→ **REQUIRED WORK**:
a. Which four matchups does the forum thread about the ACC list under "Tonights matchups…"?
b. According to KenPom, as cited in post #3 of the forum thread about the ACC, what chance does Princeton have of beating NC State?

[[ EXCERPT open ]]

PennStateHoops.com Discussion Forum

ACC is undefeated


#1

Currently, the only conference to be undefeated, having every one of it’s teams winning every one of it’s OOC games, is the ACC.

They are a perfect 22-0.

Looks like they will be dominant in the Sagarin and RPI rankings this year.

Tonights matchups…

Stetson @ FSU
Princeton @ NC St
Geo Southern @ WF
Clem @ Citadel

Is ther any chance of the ACC getting a loss tonight? Which team has the biggest chance of losing?


#2

I don’t see an L tonight.

Typically I’d worry about a road game early, but Clemson is a somewhat veteran team.


#3

Only chance I see is Princeton over NC State and even that is a very low chance. 18% according to KenPom.


#4

Princeton and NC State tied with 2:30 to play.


#5

ACC wins all 4. They are now 26-0.

Tomorrow, Maryland plays at #15 Alabama, and Georgia Tech plays at St. Joe’s.

Aside from those, I only see one other possible loss (#20 Vandy @ NC St on Sat) through the weekend.


#6

ACC now tied with the Big10 at 2 losses.


#7

Yeah, but what two teams gave the B1G it’s losses?


#8
ACC now tied with the Big10 at 2 losses.

[[ EXCERPT closed ]]
[[ ENTRIES PROVIDED open ]]

DFT results

1. orthorhombic ScGe$_2$ (scandium digermanide) (Cmcm): HSE06 N(E) within ~0.2 eV of E$_F$ 0.332 states/eV per atom
2. tetragonal Co$_4$Si (I4/m), uniaxial strain ε = -1% along [001]: HSE06 N(E) within ~0.2 eV of E$_F$ 0.232 states/eV per atom, spin polarization near the Fermi level 16.13 %, maximum site-projected spin moment 1.821 Bohr magnetons, total energy per atom referenced to zero strain 0.440 meV atom⁻¹, longitudinal stress in uniaxial tension (+) or compression (−) -1.038 GPa
3. Ir2Si3 (P-3m1): HSE06 N(E) within ~0.2 eV of E$_F$ 0.182 states/eV per atom, shear modulus (VRH average) 61.32 GPa, aggregate Young's modulus Y (VRH) 169.0 GPa, C11 306.7 GPa, C12 216.4 GPa, C13 178.3 GPa
4. orthorhombic Mo$_2$VSi$_6$ (C222), with the lattice vectors of Ti$_2$VSi$_6$: LDA N(E) within ~0.2 eV of E$_F$ 0.326 states/eV per atom
5. Na2AgAuSe2 (P-6m2): PBEsol N(E) within ~0.2 eV of E$_F$ 0.039 states/eV per atom
6. tetragonal PtNi$_2$Si$_2$ (P4/mbm): PBEsol N(E) within ~0.2 eV of E$_F$ 0.168 states/eV per atom, shear modulus (VRH average) 62.94 GPa, aggregate Young's modulus Y (VRH) 172.1 GPa, C11 341.6 GPa, C12 170.9 GPa, C13 176.9 GPa
7. trigonal Nb$_4$CN (P-3m1): HSE06 N(E) within ~0.2 eV of E$_F$ 0.334 states/eV per atom, shear modulus (VRH average) 131.0 GPa, aggregate Young's modulus Y (VRH) 335.7 GPa, C11 459.2 GPa, C12 153.6 GPa, C13 154.8 GPa
8. orthorhombic V$_3$Ag (Cmmm): PBEsol N(E) within ~0.2 eV of E$_F$ 1.085 states/eV per atom, Fermi-surface average of v$_F$ 2.821 10⁵ m/s, shear modulus (VRH average) 49.31 GPa, aggregate Young's modulus Y (VRH) 135.2 GPa, direction-averaged Drude plasma frequency 4.986 eV, bulk resistivity × MFP, directional mean 7.721 10⁻¹⁶ Ω m²
9. GeSe2 (P63mc), -4.5% biaxial strain in the (0001) plane, other dimensions held: r2SCAN N(E) within ~0.2 eV of E$_F$ 0.209 states/eV per atom
10. hexagonal W$_3$NbC$_4$ (P-6m2): WC N(E) within ~0.2 eV of E$_F$ 0.317 states/eV per atom
11. tetragonal MgLaCu (P4/nmm): optB88-vdW N(E) within ~0.2 eV of E$_F$ 0.799 states/eV per atom
12. trigonal CoNiW$_2$Sb$_4$ (P-3m1): PBEsol N(E) within ~0.2 eV of E$_F$ 0.468 states/eV per atom, shear modulus (VRH average) 74.89 GPa, aggregate Young's modulus Y (VRH) 193.2 GPa, C11 210.1 GPa, C12 103.8 GPa, C13 129.1 GPa
13. cubic ScAgZnAl (F-43m): LDA N(E) within ~0.2 eV of E$_F$ 0.293 states/eV per atom, Fermi-surface average of v$_F$ 8.046 10⁵ m/s
14. tetragonal Ti$_2$Ag (I4/mmm): PBEsol N(E) within ~0.2 eV of E$_F$ 0.720 states/eV per atom, Fermi-surface average of v$_F$ 3.319 10⁵ m/s
15. BaAg2Ge2 (I4/mmm): PBEsol N(E) within ~0.2 eV of E$_F$ 0.355 states/eV per atom, direction-averaged Drude plasma frequency 5.272 eV, unscreened plasma energy in the basal plane 4.694 eV, c-axis unscreened plasma energy 6.269 eV, bulk resistivity × MFP, directional mean 14.76 10⁻¹⁶ Ω m², (ρλ)_ab 17.64 10⁻¹⁶ Ω m²
16. ScNbMoGa (P4mm): HSE06 N(E) within ~0.2 eV of E$_F$ 0.518 states/eV per atom, Fermi-surface average of v$_F$ 4.117 10⁵ m/s
17. Sc2RuCo (P4/mmm): PBEsol N(E) within ~0.2 eV of E$_F$ 0.622 states/eV per atom, Fermi-surface average of v$_F$ 4.009 10⁵ m/s, shear modulus (VRH average) 65.39 GPa, aggregate Young's modulus Y (VRH) 170.2 GPa, C11 258.8 GPa, C12 86.29 GPa
18. TaZn2Sb (I-4m2): PBEsol+SOC N(E) within ~0.2 eV of E$_F$ 0.190 states/eV per atom, Fermi-surface average of v$_F$ 3.572 10⁵ m/s
19. Zn3CoN (P4/mmm): LDA (VWN) N(E) within ~0.2 eV of E$_F$ 0.448 states/eV per atom, spin polarization near the Fermi level -2.27 %, maximum site-projected spin moment 0.427 Bohr magnetons
20. tetragonal Sc$_2$ZrAlN (P4/mmm): MS2 N(E) within ~0.2 eV of E$_F$ 0.504 states/eV per atom
21. CaTiNiAs2 (I-4m2): LDA N(E) within ~0.2 eV of E$_F$ 0.255 states/eV per atom
22. Mg2NiAg3 (R-3m): r2SCAN N(E) within ~0.2 eV of E$_F$ 0.413 states/eV per atom
23. trigonal Nb$_2$WTiC$_4$ (P3m1): HSE06 N(E) within ~0.2 eV of E$_F$ 0.363 states/eV per atom
24. trigonal VWSe$_2$Te$_2$ (P3m1): r2SCAN+rVV10 N(E) within ~0.2 eV of E$_F$ 0.120 states/eV per atom, spin polarization near the Fermi level 9.45 %, maximum site-projected spin moment 1.124 Bohr magnetons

[[ ENTRIES PROVIDED closed ]]

→ **YOUR WRITTEN ANSWERS**:
a.
- Stetson @ FSU
- Princeton @ NC St
- Geo Southern @ WF
- Clem @ Citadel

b. 18%